*** Opening READING PASSAGE ***

Embodiment 21. The method of any of the preceding Embodiments, wherein the peroxide is an organic peroxide.

Embodiment 22. The method of any of the preceding Embodiments, wherein the peroxide is selected from the group consisting of lauryl peroxide, dicumyl peroxide, and 2,5-Bis(tert-butylperoxy)-2,5-dimethylhexane

Embodiment 23. The method of any of the preceding Embodiments, wherein the reacting step is carried out in an extruder.

Embodiment 24. The method of any of the preceding Embodiments, wherein the reacting step is carried out in a continuous mixer.

Embodiment 25. The method of any of the preceding Embodiments, wherein the reacting step is carried out at a temperature from about 120° C. to about 200° C.

Embodiment 26. A polymer composition comprising at least 50 weight percent of the end-capped and grafted poly(hydroxyalkanoate) formed according to any of the preceding Embodiments.

EXAMPLES

The following non-limiting examples illustrate various additional aspects of the invention. Unless otherwise indicated, temperatures are in degrees Celsius and percentages are by weight based on the dry weight of the formulation.

Example 1. A poly(hydroxyalkanoate) consisting of 94% of hydroxybutyrate repeat units and 6% of hydroxyhexanoate repeat units was charged in a twin-screw extruder with 1% of a nucleator (pentaerythritol) and compounded at a melt temperature of about 182° C. The resulting pellets were analyzed for molecular weight under ASTM 5296-19. The pellets were then converted into molded plaques via injection molding and measured for Hunter color and molecular weight ASTM E1347 and ASTM 5296-19, respectively. The percent change in molecular weight after molding was calculated, and this value, along with the Hunter color, was utilized as a control for comparison in Table 1.

Example 2. A poly(hydroxyalkanoate) consisting of 94% of hydroxybutyrate repeat units and 6% of hydroxyhexanoate repeat units was charged in a twin-screw extruder with 1% nucleator (pentaerythritol) and 2% of Stabaxol P, a commercially available carbodiimide, and compounded at a melt temperature of about 182° C. The resulting pellets were analyzed for molecular weight under ASTM 5296-19. The pellets were then converted into molded plaques via injection molding and measured for the yellowness index via Hunter color and molecular weight ASTM E1347 and ASTM 5296-19, respectively. The percent change in molecular weight after molding was calculated, and this value and the Hunter color were compared to the control (Example 1) in Table 1. The sample shows a lower percent change in molecular weight and a lower yellowness index compared to the control, indicating successful acid/degradation mitigation.

*** Closing READING PASSAGE ***

**WHAT YOU NEED TO DO**
Answer these questions from the poly(hydroxyalkanoate) text.
(a) What temperature range does Embodiment 25 give for the reacting step?
(b) Which nucleator was used in Example 1, and in what amount?
(c) What carbodiimide was added in Example 2, and in what amount?

*** Opening INFORMATION SUPPLIED ***

Relaxed structures: P6/mmm ThIr5(10-10) on Fm-3m HfN(100)

3 cells of ThIr5(10-10) on 7 of HfN(100), with [1-21-3] along [01-3]; the film is strained by +4.5% and −0.6% in the plane and −1.9% along its normal. The learned potential PET-MAD placed the film on the substrate, for up to three pairs of terminations. DFT then relaxed up to 6 Å on each side of the interface, with the rest of the substrate held and the rest of the film rigid, and the same atoms of each slab alone.

The interface (42 Hf, 45 Ir, 42 N and 9 Th atoms), relaxed in r2SCAN+rVV10:
138
Lattice="3.192 6.3839 0 -9.5759 3.192 0 0 0 38.4" pbc="T T F"
N -9.569 3.192 6.537
N -6.377 3.192 6.537
N -3.185 3.192 6.537
N 0.007 3.192 6.537
N -6.377 6.384 6.537
N -3.185 6.384 6.537
N 0.007 6.384 6.537
Hf -4.783 1.596 6.738
Hf -1.591 1.596 6.738
Hf -7.975 4.788 6.738
Hf -4.783 4.788 6.738
Hf -1.591 4.788 6.738
Hf 1.601 4.788 6.738
Hf -4.783 7.98 6.738
N -4.784 1.595 8.876
N -1.592 1.595 8.876
Hf -9.574 3.191 8.897
Hf -6.382 3.191 8.897
Hf -3.19 3.191 8.897
Hf 0.002 3.191 8.897
N -7.976 4.787 8.876
N -4.784 4.787 8.876
N -1.592 4.787 8.876
N 1.6 4.787 8.876
Hf -6.382 6.383 8.897
Hf -3.19 6.383 8.897
Hf 0.002 6.383 8.897
N -4.784 7.979 8.876
N 0 0 11.149
Hf -4.788 1.596 11.149
Hf -1.596 1.596 11.149
N -6.384 3.192 11.149
N -3.192 3.192 11.149
N 0 3.192 11.149
Hf -7.98 4.788 11.149
Hf -4.788 4.788 11.149
Hf -1.596 4.788 11.149
Hf 1.596 4.788 11.149
N -6.384 6.384 11.149
N -3.192 6.384 11.149
N 0 6.384 11.149
Hf -4.788 7.98 11.149
Hf -0.002 0.004 13.431
N -1.604 1.591 13.402
Hf -6.382 3.2 13.421
Hf -3.194 3.196 13.435
Hf 0 3.189 13.437
N -7.985 4.784 13.379
N -4.791 4.789 13.377
N -1.593 4.792 13.396
N 1.594 4.793 13.378
Hf -6.393 6.378 13.432
Hf -3.196 6.382 13.425
Hf -0.003 6.381 13.407
N -4.787 7.98 13.401
N -1.598 7.976 13.38
Hf -1.613 1.589 15.691
N -6.382 3.191 15.727
N -3.195 3.19 15.747
Hf -7.981 4.783 15.673
Hf -4.796 4.789 15.669
Hf -1.598 4.806 15.684
Hf 1.579 4.804 15.686
N -3.193 6.385 15.747
N -0.006 6.384 15.673
Hf -4.786 7.99 15.697
Hf -1.597 7.964 15.689
N -0.009 0.005 15.759
N -0.012 3.193 15.755
N -6.394 6.391 15.755
N -7.993 4.781 17.84
N -4.825 4.801 17.807
N 1.575 4.815 17.788
N -1.573 7.918 17.806
N -4.72 8.02 17.804
N -1.647 1.581 17.89
N -1.582 4.799 17.86
Hf -3.189 3.201 18.084
Hf 0.008 3.183 18.119
Hf -6.406 6.354 18.128
Hf -0.013 0.019 18.2
Hf -3.204 6.37 18.224
Hf -6.338 3.177 18.255
Hf 0.002 6.348 18.509
Ir -5.103 7.934 19.89
Ir -1.463 1.865 20.196
Ir -2.124 4.891 20.257
Ir -3.982 2.822 20.499
Ir 0.316 3.991 20.545
Ir -2.692 7.443 20.727
Ir -6.505 3.556 20.837
Ir 2.27 5.753 20.768
Ir -6.849 6.406 20.892
Ir -4.52 5.332 21.104
Ir -0.246 6.605 21.148
Ir -8.779 4.691 21.418
Ir -1.416 0.945 22.774
Ir -2.378 5.878 22.775
Ir -6.509 5.064 22.972
Th -4.925 8.109 22.996
Th -3.855 2.948 23.16
Th 0.239 3.989 23.216
Ir -8.746 4.372 24.18
Ir -4.448 5.56 24.441
Ir -0.252 6.616 24.357
Ir -1.55 2.067 25.194
Ir -6.341 3.661 25.188
Ir -2.085 4.725 25.188
Ir 2.171 5.789 25.188
Ir -6.87 6.324 25.194
Ir -2.614 7.387 25.194
Ir -3.946 2.868 25.954
Ir 0.31 3.932 25.954
Ir -5.01 8.188 25.954
Th -8.75 4.402 27.377
Th -4.494 5.465 27.377
Th -0.238 6.529 27.377
Ir -6.086 2.368 27.457
Ir -1.83 3.432 27.457
Ir -7.15 7.688 27.457
Ir -3.922 2.756 28.806
Ir 0.334 3.82 28.806
Ir -4.986 8.076 28.806
Ir -1.5 1.76 29.5
Ir -6.82 6.016 29.5
Ir -2.564 7.08 29.5
Ir -6.274 3.392 29.886
Ir -2.018 4.456 29.886
Ir 2.238 5.52 29.886
Ir -8.693 4.214 30.514
Ir -4.437 5.278 30.514
Ir -0.181 6.342 30.514
Th -3.845 2.567 31.589
Th 0.411 3.631 31.589
Th -4.909 7.887 31.589
Ir -1.326 0.834 31.911
Ir -6.646 5.09 31.911
Ir -2.39 6.154 31.911

The strained slab of P6/mmm ThIr5(10-10) alone (45 Ir and 9 Th atoms), relaxed in r2SCAN+rVV10:
54
Lattice="3.192 6.3839 0 -9.5759 3.192 0 0 0 25.6" pbc="T T F"
Ir -4.675 2.647 6.977
Ir -0.419 3.711 6.977
Ir -5.739 7.965 6.977
Ir 0.129 1.052 7.325
Ir -5.191 5.309 7.328
Ir -0.935 6.373 7.326
Ir -2.263 1.966 7.594
Ir -7.047 3.465 7.597
Ir -2.79 4.528 7.597
Ir 1.465 5.592 7.597
Ir -7.584 6.222 7.594
Ir -3.327 7.287 7.595
Ir -1.24 0.768 9.624
Ir -6.56 5.024 9.624
Ir -2.304 6.088 9.624
Th -4.194 2.794 9.734
Th 0.062 3.858 9.733
Th -5.258 8.114 9.733
Ir -8.726 4.454 11.049
Ir -4.47 5.518 11.05
Ir -0.214 6.582 11.049
Ir -1.576 2.054 11.897
Ir -6.367 3.647 11.892
Ir -2.111 4.711 11.892
Ir 2.144 5.775 11.892
Ir -6.896 6.31 11.897
Ir -2.64 7.374 11.897
Ir -3.972 2.855 12.658
Ir 0.284 3.919 12.658
Ir -5.036 8.175 12.658
Th -8.777 4.388 14.08
Th -4.521 5.452 14.08
Th -0.265 6.516 14.08
Ir -6.112 2.355 14.161
Ir -1.856 3.419 14.161
Ir -7.176 7.675 14.161
Ir -3.949 2.742 15.51
Ir 0.307 3.806 15.51
Ir -5.013 8.062 15.51
Ir -1.526 1.746 16.204
Ir -6.846 6.002 16.204
Ir -2.59 7.066 16.204
Ir -6.3 3.378 16.589
Ir -2.044 4.442 16.589
Ir 2.212 5.506 16.589
Ir -8.719 4.201 17.217
Ir -4.463 5.265 17.217
Ir -0.207 6.329 17.217
Th -3.871 2.553 18.293
Th 0.385 3.617 18.293
Th -4.935 7.873 18.293
Ir -1.352 0.82 18.615
Ir -6.672 5.076 18.615
Ir -2.416 6.14 18.615

The interface (42 Hf, 45 Ir, 42 N and 9 Th atoms), relaxed in r2SCAN+rVV10:
138
Lattice="3.192 6.3839 0 -9.5759 3.192 0 0 0 38.4" pbc="T T F"
N -9.569 3.192 6.518
N -6.377 3.192 6.518
N -3.185 3.192 6.518
N 0.007 3.192 6.518
N -6.377 6.384 6.518
N -3.185 6.384 6.518
N 0.007 6.384 6.518
Hf -4.783 1.596 6.719
Hf -1.591 1.596 6.719
Hf -7.975 4.788 6.719
Hf -4.783 4.788 6.719
Hf -1.591 4.788 6.719
Hf 1.601 4.788 6.719
Hf -4.783 7.98 6.719
N -4.784 1.595 8.857
N -1.592 1.595 8.857
Hf -9.574 3.191 8.879
Hf -6.382 3.191 8.879
Hf -3.19 3.191 8.879
Hf 0.002 3.191 8.879
N -7.976 4.787 8.857
N -4.784 4.787 8.857
N -1.592 4.787 8.857
N 1.6 4.787 8.857
Hf -6.382 6.383 8.879
Hf -3.19 6.383 8.879
Hf 0.002 6.383 8.879
N -4.784 7.979 8.857
N 0 0 11.13
Hf -4.788 1.596 11.13
Hf -1.596 1.596 11.13
N -6.384 3.192 11.13
N -3.192 3.192 11.13
N 0 3.192 11.13
Hf -7.98 4.788 11.13
Hf -4.788 4.788 11.13
Hf -1.596 4.788 11.13
Hf 1.596 4.788 11.13
N -6.384 6.384 11.13
N -3.192 6.384 11.13
N 0 6.384 11.13
Hf -4.788 7.98 11.13
N -4.785 4.786 13.348
N 1.582 4.777 13.326
N -4.779 7.982 13.323
N -1.597 1.599 13.354
Hf -9.572 3.194 13.448
Hf -6.373 3.21 13.438
Hf -3.189 3.191 13.409
Hf -0.007 3.172 13.42
N -7.979 4.792 13.36
N -1.588 4.79 13.354
Hf -6.389 6.38 13.439
Hf -3.198 6.375 13.42
Hf 0.006 6.392 13.422
N -1.601 7.975 13.351
Hf -4.767 1.636 15.612
Hf -1.607 4.737 15.628
Hf -4.774 4.795 15.649
Hf 1.591 4.778 15.611
Hf -4.806 7.983 15.607
Hf -1.587 1.614 15.656
N -6.381 3.208 15.744
N -3.192 3.192 15.73
N -0.002 3.184 15.748
Hf -7.998 4.794 15.671
N -6.389 6.376 15.744
N -3.176 6.392 15.703
N -0.013 6.384 15.693
N -0.011 0.008 15.755
N 1.492 4.799 17.75
N -4.723 7.986 17.743
N -4.747 1.626 17.788
N -1.616 4.758 17.758
N -4.747 4.816 17.93
Hf -3.168 6.428 17.903
Hf -0.046 6.377 17.853
N -1.621 1.581 17.976
Hf -6.36 3.169 17.957
N -7.992 4.768 18
Hf -6.4 6.449 18.011
Hf -6.397 9.48 17.978
Hf 0.029 3.246 18.272
Hf -3.171 3.161 18.382
Ir -1.469 4.856 19.85
Ir -1.964 8.064 19.914
Ir -6.429 7.835 20.318
Th -4.266 5.553 20.713
Th -7.952 4.373 20.773
Th 0.901 6.713 20.823
Ir 0.79 3.752 21.024
Ir -3.118 3.044 21.353
Ir -4.188 8.179 21.758
Ir -1.279 4.798 22.487
Ir -1.735 7.543 22.48
Ir -0.848 2.228 22.612
Ir -5.561 3.698 22.56
Ir -6.237 6.518 22.67
Ir -6.485 9.105 22.747
Ir -3.701 5.663 23.395
Ir -7.954 4.627 23.514
Ir 0.571 6.669 23.494
Ir -5.777 5.002 24.822
Ir -1.561 6.07 24.77
Ir -0.528 1.006 24.856
Th -3.156 3.018 24.862
Th 1.11 4.063 24.897
Th -4.173 8.285 24.951
Ir -7.95 4.582 26.336
Ir -3.694 5.646 26.336
Ir 0.562 6.71 26.336
Ir -0.767 2.184 27.103
Ir -5.558 3.778 27.098
Ir -1.302 4.842 27.098
Ir -6.087 6.44 27.103
Ir -1.831 7.504 27.103
Ir -6.622 9.098 27.098
Ir -3.16 2.981 27.901
Ir 1.096 4.045 27.901
Ir -4.224 8.301 27.901
Th -7.962 4.569 29.195
Th -3.706 5.633 29.195
Th 0.55 6.697 29.195
Ir -5.288 2.451 29.383
Ir -1.032 3.515 29.383
Ir -6.352 7.771 29.383
Ir -3.163 2.962 31.318
Ir 1.093 4.026 31.318
Ir -4.227 8.282 31.318
Ir -0.758 2.078 31.472
Ir -5.561 3.87 31.476
Ir -1.305 4.934 31.476
Ir 2.951 5.998 31.476
Ir -6.078 6.334 31.472
Ir -1.822 7.398 31.472
Ir -7.949 4.559 31.951
Ir -3.693 5.623 31.951
Ir 0.563 6.687 31.951

The strained slab of P6/mmm ThIr5(10-10) alone (45 Ir and 9 Th atoms), relaxed in r2SCAN+rVV10:
54
Lattice="3.192 6.3839 0 -9.5759 3.192 0 0 0 25.6" pbc="T T F"
Ir -5.265 2.506 6.934
Ir -1.013 3.579 6.936
Ir -6.333 7.813 6.934
Th -7.854 4.499 7.309
Th -3.607 5.554 7.309
Th 0.639 6.616 7.308
Ir -4.173 8.228 8.349
Ir -3.109 2.905 8.356
Ir 1.147 3.971 8.36
Ir -0.722 2.199 9.187
Ir -5.485 3.728 9.241
Ir -1.229 4.793 9.245
Ir -6.04 6.456 9.191
Ir -1.787 7.519 9.19
Ir -6.546 9.051 9.236
Ir -7.893 4.558 10.037
Ir -3.637 5.62 10.039
Ir 0.62 6.684 10.034
Ir -0.451 0.856 11.449
Th -3.112 2.98 11.548
Th 1.144 4.047 11.549
Ir -5.772 5.116 11.451
Ir -1.515 6.184 11.451
Th -4.176 8.302 11.546
Ir -7.902 4.605 12.967
Ir -3.646 5.669 12.967
Ir 0.609 6.733 12.967
Ir -0.719 2.208 13.734
Ir -5.51 3.801 13.729
Ir -1.254 4.865 13.729
Ir -6.039 6.464 13.734
Ir -1.783 7.528 13.734
Ir -6.574 9.121 13.729
Ir -3.112 3.004 14.532
Ir 1.144 4.068 14.532
Ir -4.176 8.324 14.532
Th -7.914 4.592 15.826
Th -3.658 5.656 15.826
Th 0.598 6.72 15.826
Ir -5.241 2.475 16.014
Ir -0.985 3.539 16.014
Ir -6.305 7.795 16.014
Ir -3.115 2.985 17.949
Ir 1.141 4.049 17.949
Ir -4.179 8.305 17.949
Ir -0.71 2.102 18.103
Ir -5.514 3.893 18.107
Ir -1.258 4.957 18.107
Ir 2.998 6.021 18.107
Ir -6.03 6.357 18.103
Ir -1.774 7.421 18.103
Ir -7.901 4.582 18.582
Ir -3.645 5.646 18.582
Ir 0.61 6.71 18.582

*** Closing INFORMATION SUPPLIED ***

**OUTPUT FOR THIS TASK**
(a) From about 120° C. to about 200° C.
(b) Pentaerythritol, at 1%.
(c) Stabaxol P, at 2%.